Assuming that this arrangement constitutes a trust under common-law principles, it is not clear whether the collateral trust qualifies for the bare trust exception in subsection 104(1)…. If CFA 1 is considered to be a beneficiary, it is not clear that the bare trust exception applies where the trustee receives separate instructions from CFA 1 and the collateral agent, or where instructions from CFA 1 are subject to the approval of the collateral agent….
It is unclear whether the collateral trust qualifies as a paragraph (h) EFT. The fixed-interest requirement should be satisfied, because the trustee has no discretion. However, the consideration requirement may be problematic.

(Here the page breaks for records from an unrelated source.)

Relaxed structures: P4/nmm BiOBr(001) on P4/nmm NdSF(001)

1 cell of BiOBr(001) on 1 of NdSF(001), with [010] along [100]; the film is strained by +0.2% and +0.2% in the plane and +0.2% along its normal. The learned potential PET-MAD placed the film on the substrate, for up to three pairs of terminations. DFT then relaxed up to 6 Å on each side of the interface, with the rest of the substrate held and the rest of the film rigid, and the same atoms of each slab alone.

The interface (6 Bi, 6 Br, 6 F, 6 Nd, 6 O and 6 S atoms), relaxed in r2SCAN+rVV10:
36
Lattice="3.932 0 0 0 3.932 0 0 0 57.6" pbc="T T F"
S 1.971 3.931 7.095
Nd 0.006 1.96 8.048
F 1.969 1.962 9.706
F 0.007 3.928 9.707
Nd 1.966 3.93 11.347
S 0 1.966 12.244
S 1.966 0 14.297
Nd 0 1.966 15.147
F 0 0 16.72
F 1.966 1.966 16.72
Nd 1.966 0 18.292
S 0 1.966 19.143
S 1.966 0 21.195
Nd 0 1.966 22.055
F 0 0 23.622
F 1.966 1.966 23.622
Nd 1.966 0.001 25.201
S 0 1.967 26.112
Br 1.967 0.003 28.398
Bi 0.001 1.969 29.881
O 0 0.004 31.124
O 1.968 1.968 31.124
Bi 1.966 0.002 32.367
Br 0 1.968 33.912
Br 1.966 0.002 36.482
Bi 0 1.968 38.032
O 0.001 0.001 39.278
O 1.966 1.969 39.28
Bi 1.966 0.002 40.526
Br 0 1.968 42.077
Br 1.966 0.002 44.647
Bi 3.928 1.968 46.178
O 3.93 0.001 47.419
O 1.964 1.969 47.423
Bi 1.96 3.932 48.66
Br 3.93 1.971 50.248

The strained slab of P4/nmm BiOBr(001) alone (6 Bi, 6 Br and 6 O atoms), relaxed in r2SCAN+rVV10:
18
Lattice="3.932 0 0 0 3.932 0 0 0 35.84" pbc="T T F"
Br 1.967 0.007 6.949
Bi 3.932 1.97 8.538
O 0.002 0.007 9.777
O 1.968 1.972 9.777
Bi 1.969 0.007 11.019
Br 0.003 1.971 12.554
Br 1.969 0.005 15.124
Bi 0.003 1.971 16.674
O 0.004 0.004 17.921
O 1.969 1.972 17.923
Bi 1.969 0.005 19.169
Br 0.003 1.971 20.719
Br 1.969 0.005 23.289
Bi 3.931 1.971 24.821
O 0.001 0.004 26.062
O 1.967 1.972 26.066
Bi 1.963 0.002 27.303
Br 0.001 1.974 28.891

The collateral agent’s interest may not be considered to be issued by the collateral trust in exchange for consideration that was not less than 90 percent of the interest’s proportionate share of the net asset value of the collateral trust’s property at the time of its issuance, nor acquired in exchange for consideration equal to the FMV of the interest at the time of its acquisition.